Tag Archives: Honda

My Other Car’s a Ferrari

Once seen as a knock-off Ferrari, yet now revered more than the Maranello products it sought to take on, Honda’s NSX is often regarded as the pinnacle of driver’s cars.

It’s fitting then, that this stunning Technic recreation of the first generation Honda NSX is built only from the parts found within an official Ferrari product, the LEGO Technic 42143 Ferrari Daytona SP3.

Built by Eurobricks’ Romanista, who is making not just their TLCB debut but also posting their first ever creation online, this amazing alternate includes all-wheel double-wishbone suspension with positive caster, working steering with Ackermann geometry, a V6 engine linked to a functional gearbox, pop-up headlights, and opening doors, front trunk and engine cover.

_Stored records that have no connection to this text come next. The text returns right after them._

First-principles data

crystal	space group	case	theory	remark	result
K₂ZrPoO₆	P4/mmm	P4/mmm chemical order, 33% hetero-pairs	r²SCAN	-	atomic volume 14 A^3/atom
Sc2Zn2SiGe	P-6m2	-	PET-OMat-S (machine-learned potential)	-	stiffness matrix element C44 69.98 GPa; Poisson's ratio νH in the Hill approximation 0.258; longitudinal wave velocity of the polycrystalline aggregate 5.408 km/s; polycrystalline transverse sound velocity 3.091 km/s; Debye temperature from elastic constants 396.7 K
YCr₂AlO₆ (yttrium chromium aluminum oxide)	R3	R3 chemical order, 50% hetero-pairs	HSEsol	not the ground state	total magnetic moment per atom 0.6 μB per atom
PbSnZnSe₃ (lead tin zinc selenide)	P2₁/m	-	SevenNet-0 (machine-learned potential)	-	Voigt–Reuss–Hill shear modulus 7.11 GPa; aggregate Young's modulus Y (VRH) 19.19 GPa; Poisson's ratio νH in the Hill approximation 0.350; longitudinal wave velocity of the polycrystalline aggregate 2.288 km/s; polycrystalline transverse sound velocity 1.101 km/s; Debye temperature from elastic constants 119.1 K
NaLuTe₂ (sodium lutetium telluride)	R3̄m	-	PET-OMAD-S+D3(BJ) (machine-learned potential)	-	bulk modulus 36 GPa
HP1-SiS₂	P2₁/c	-1.2% uniaxial deformation along [001]	GLLB-SC	-	orientationally averaged effective hole mass (harmonic average) 1.642 m₀
Ca₂FeTaO₆ (calcium iron tantalum oxide)	P4/mmm	-	GGA-PBEsol	-	total magnetic moment per atom 0.3 μB per atom
VNb₂CN₂	P3̄m1	-	r²SCAN	doubtful: a missing or small moment may come from starting with too little spin, or none	ΔEf -1.0 eV/atom
Mn₃Cu₃Se₈ (manganese copper selenide)	R3̄m	120° spin structure	HSE	-	total magnetic moment per atom 0.0 μB per atom
Ge₅Si₁₀C	P3m1	-	GGA-PBEsol	-	N(E) within ~0.4 eV of EF 0.087 states/eV per atom
CoCu	Amm2	-	MEAM (force field)	-	bulk modulus 178 GPa
Pb₄CdS₅ (lead cadmium sulfide)	R3̄m	-	HSE	-	calculated Eg^dir 1.081 eV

Full details and further imagery of Romanista’s spectacular 42143 alternative can be found at the Eurobricks discussion forum via the link above, and if you’d like to check out TLCB’s huge archive of brilliant B-Models that have appeared here over the years – many of which have building instructions available – you can start your search by clicking here.

Monaco ’88

‘2001: A Space Odyssey’, the Toyota Corolla, and the Monaco Grand Prix. All simultaneously the greatest examples of their respective genres, and also the most boring.

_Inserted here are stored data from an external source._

At the DFT-r2SCAN level, LiAg24Sr7F48 (Cmm2) shows an E$_{form}$ of -2.02 eV per atom.
According to DFT-HSE06, NaAgBeSiS$_4$ (I$\bar{4}$) has a computed bandgap of 3.93 eV.
At the B3LYP level, BiRh$_{15}$(BO$_3$)$_{16}$ (R$\bar{3}$) shows a computed bandgap of 3.00 eV.
According to r2SCAN+rVV10, SnPBr (I41/a) has an E$_{form}$ of -0.38 eV per atom.
According to DFT-r2SCAN, Ti$_2$CoNiSb$_2$ (P$\bar{4}$m2) has a volume of 17.0 Å3/atom.
According to DFT-r2SCAN, NaBiSe2 (R-3m) has an electronic dielectric permittivity ε$_{el}$ (r2SCAN meta-GGA) of 9.29.
At the DFT-r2SCAN level, SrCaCoAlO5 (P212121) shows a decomposition energy ΔE$_d$ (compound minus competing phases) of 52 meV per atom.
At the DFT-r2SCAN level, CeSi$_2$ (P6/mmm) shows an E$_{form}$ of -0.67 eV per atom. When CeSi2 (I41/amd) is measured, the formation enthalpy is -50 kcal/mol, or -0.723 eV/atom (298 K).
According to DFT-r2SCAN, Sr$_{15}$SnW$_8$O$_{40}$ (P1) has a volume of 14.0 Å3/atom.
According to r2SCAN+rVV10, olivine-type Ca$_2$SiS$_4$ has a volume of 24.4 Å3/atom.
At the DFT-r2SCAN level, MgTiN2 (Fdd2) shows an E$_{form}$ of -1.53 eV per atom.
At the r2SCAN+U level, CaMn2O4 (Pbcm) shows a volume of 10.9 Å3/atom. Experiment gives CaMn2O4 (Pbcm) a volume of 10.89 Å³/atom (293 K, diffraction).
According to DFT-r2SCAN, Ti$_2$VCrBC$_3$ (Cmcm) has a computed bandgap of 0.00 eV.
According to RPBE, Co$_2$Pt$_7$ (0001) (P$\bar{3}$1m) (slab: large) has an E$_{ads}$(H) from RPBE of -0.03 eV, a *CO adsorption energy ΔE from RPBE of -0.97 eV and an E$_{ads}$(H) − E$_{ads}$(CO) (RPBE) of 0.94 eV.
According to r2SCAN+rVV10, KBa$_2$Mg$_2$Mn$_3$As$_5$ (P4/nmm) has an incompressibility of 44 GPa.
According to DFT-r2SCAN, Ba$_{11}$Au$_{12}$Bi$_{12}$ (10$\bar{1}$0) (P6$_3$22) has a specific surface energy of 0.56 J m-2.
According to DFT-r2SCAN, CsCl-type MgPd (Pm-3m) has a computed bandgap of 0.00 eV.
According to RPBE, CuSb (10$\bar{1}$0) (P6$_3$/mmc) has an E$_{ads}$(O) from RPBE of 1.56 eV.
At the DFT-r2SCAN level, half-Heusler TiIrAs (F-43m) shows an incompressibility of 185 GPa.
At the r2SCAN+U level, wulfenite (PbMoO4) (I41/a) shows a net spin moment of 0.00 μB/atom.
According to DFT-r2SCAN, the (001) surface of Ba3Nb9O14Br (P4mm) has a specific surface energy of 0.16 J m-2.
At the DFT-r2SCAN level, Mg$_2$Pt$_2$SbTe (P$\bar{4}$m2) shows an E$_{form}$ of -0.78 eV per atom.
According to rev-vdW-DF2, ordered InSe$_{0.5}$S$_{0.5}$ (P3m1) has a mass per unit volume of 4.32 g/cm^3 and a decomposition energy ΔE$_d$ (compound minus competing phases) of 113 meV per atom.
According to DFT-r2SCAN, the (001) surface of AgIr(SO4)2 (C2/m) (remark: may be polar) has a specific surface energy of 0.85 J m-2.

But Formula 1 in Monaco wasn’t always a procession. Before the cars were the size of school buses, which these days makes overtaking impossible, Monaco could put on quite a show.

Back in 1988, even with the complete dominance of the McLaren-Honda MP4/4, the ’88 Monaco Grand Prix delivered. Twenty-six cars started – two of which were even called ‘Megatron’ (seriously, look it up!) – just ten finished, and Ayrton Senna was the class of the field.

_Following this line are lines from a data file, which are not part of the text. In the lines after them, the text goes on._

Simulation summary

Compound & Space group & Case & Theory & Remark & Result \\
\hline
In$_3$PO$_4$ & P6$_3$ & - & r²SCAN with HSE06 band edges & - & p-type Fermi-level pinning energy relative to the valence band maximum 0.14 eV \\
BaSr3Ti4O12 & P4/mmm & (100) surface, ending in Ti4O8 over BaSr3O4, from the bulk band edges & DFT-HSE06 & - & CBM depth below vacuum 4.06 eV \\
Ca3Fe3N5 & P-1 & (10-1) surface, ending in Ca over Fe & DFT-r2SCAN & - & unoccupied surface-state position below the conduction band edge 0.62 eV; average surface stress (f$_{xx}$ + f$_{yy}$)/2 (positive in tension) 1.8 N/m \\
Nb$_4$SnBa$_6$O$_{18}$(10$\bar{1}$7) & R$\bar{3}$m & terminated by a half-occupied layer of O, with Sn beneath, from the bulk band edges & DFT-HSE06 & - & E$_{vac}$ − E$_{VBM}$ 6.72 eV \\
ceria (CeO2) & Fm-3m & interstitial Ce & r²SCAN with HSE06 band edges & further charges may be stable & ZPL (h⁺ capture at q = +3) 2.30 eV; lattice relaxation energy for hole capture by the +3 charge state 0.36 eV; emission maximum assuming radiative hole capture by a center of charge +3 1.94 eV; luminescence band width at room temperature for capture of a hole by the defect with charge +3 0.32 eV \\
Ba2PdAl & R3m & - & r²SCAN+rVV10 & - & magnetic moment 0.19 μB per atom \\
AuK$_2$Sb(100) & Cmcm & K-terminated, with AuSb beneath & r²SCAN+rVV10 & - & surface energy σ 0.30 J/m² \\
cotunnite-type barium bromide chloride(100) & - & Cl-terminated, with Br beneath & r²SCAN+rVV10 & - & energy of occupied surface states above the valence band maximum 0.58 eV; average surface stress (f$_{xx}$ + f$_{yy}$)/2 (positive in tension) 0.4 N/m \\
Ca3SeS2 & P-3m1 & interstitial Ca & DFT-HSE06 & further charges may be stable & ε(2+/+) − E$_v$ 2.92 eV; E$_c$ − ε(2+/+) 0.19 eV; ε(+/0) − E$_v$ 3.06 eV; E$_c$ − ε(+/0) 0.05 eV \\
Fe$_6$ScGe$_6$(10$\bar{1}$1) & P6/mmm & terminated by 2 Ge, with 3 Fe beneath & DFT-r2SCAN & - & displacement of surface germanium atoms away from the middle of the slab 0.01 angstrom \\
Fe$_8$Ba$_6$S$_{15}$(101) & I4/m & terminated by a half-occupied layer of S, with Fe beneath & DFT-r2SCAN & - & calculated surface bandgap E$_g$ 0.36 eV \\
strontium hafnate(010) & Pnma & SrO-terminated, with O beneath, from the bulk band edges & DFT-HSE06 & - & E$_{vac}$ − E$_{VBM}$ 5.10 eV \\
FeMoTa$_4$(100) & P4/mmm & terminated by a half-occupied layer of Ta$_2$Mo, with Ta$_2$Fe beneath & DFT-r2SCAN & - & displacement of surface tantalum atoms away from the middle of the slab -0.33 angstrom; displacement of surface molybdenum atoms away from the middle of the slab -0.11 angstrom \\
GaAl7O12 & R-3 & (10-11) surface, ending in 4 O over 4 Al, from the bulk band edges & DFT-r2SCAN & - & E$_{vac}$ − E$_{VBM}$ 7.29 eV \\
NZP-type rubidium zirconium phosphate & - & zirconium self-interstitial (Zr$_\text{i}$) & r²SCAN with HSE06 band edges & further charges may be stable & zero-phonon line energy E$_{ZPL}$ for capture of an electron by the defect with charge +4 3.45 eV; relaxation energy E$_{rel}$ (electron capture, initial charge +4) 1.13 eV; average phonon energy for electron capture in charge state +4 72 meV; lower bound on the HR factor for electron capture at charge +4 15.6; classical barrier height E$_b$ for radiationless electron capture at defect charge +4 1.19 eV; PL peak position for radiative electron capture by the +4 charge state 2.32 eV \\
UNaBr$_4$ & C2/m & - & r²SCAN+rVV10 & - & U local moment 2.74 Bohr magnetons \\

Out-qualifying his team-mate Alain Prost by a staggering 1.4 seconds, Senna led the race by almost a minute… until he didn’t. A momentary lapse of concentration eleven laps from the finish and he hit the wall, whereupon he exited his broken McLaren and walked home.

Prost took the win (his forth and final Monaco GP victory), followed by Gerhard Berger’s Ferrari some twenty seconds back. Which means there’s perhaps some artistic license with the cars’ proximity in alex_bricks‘ stunning 1988 Monaco Grand Prix vignette, but in every other respect this is a spectacularly realistic homage to the Monte Carlo street race.

Recreating the circuit as it was in the late-’80s required Alex to watch old race footage (which is surely some of the most fun research required to build a Lego model), matching his brick-built version of the Mediterranean Principality to the televised imagery from the time.

The result is a replica of the streets of Monaco as they were in 1988 so perfect we can practically hear the noise from the Formula 1 cars bouncing off the walls of the buildings, with Alex displaying his incredible build at the Brickfair show earlier in the year.

Fortunately he’s uploaded a few images to Flickr too, so you can join TLCB Team immersing themselves in Monaco in 1988 via his photostream. Click the link above to head the greatest race on the Formula 1 calendar, long before it was boring.

Type-BWAAAA

The Lego Car Blog Elves are running around the office making VTEC noises. Which isn’t annoying at all. Still, said racket is at least accurate, because – around TLCB Towers at least – the nighttime streets echo to the sounds of the youths of today driving their ageing Civic Type-Rs fitted with silly exhausts on full throttle. Everywhere. BWAAAAAA!

Still, the clientele isn’t really Honda’s fault, and the late-’90s first generation Civic Type-R (based on the sixth generation Civic) is rapidly heading to genuine classic status. Which will soon make it too expensive for the aforementioned youths to be irritating with.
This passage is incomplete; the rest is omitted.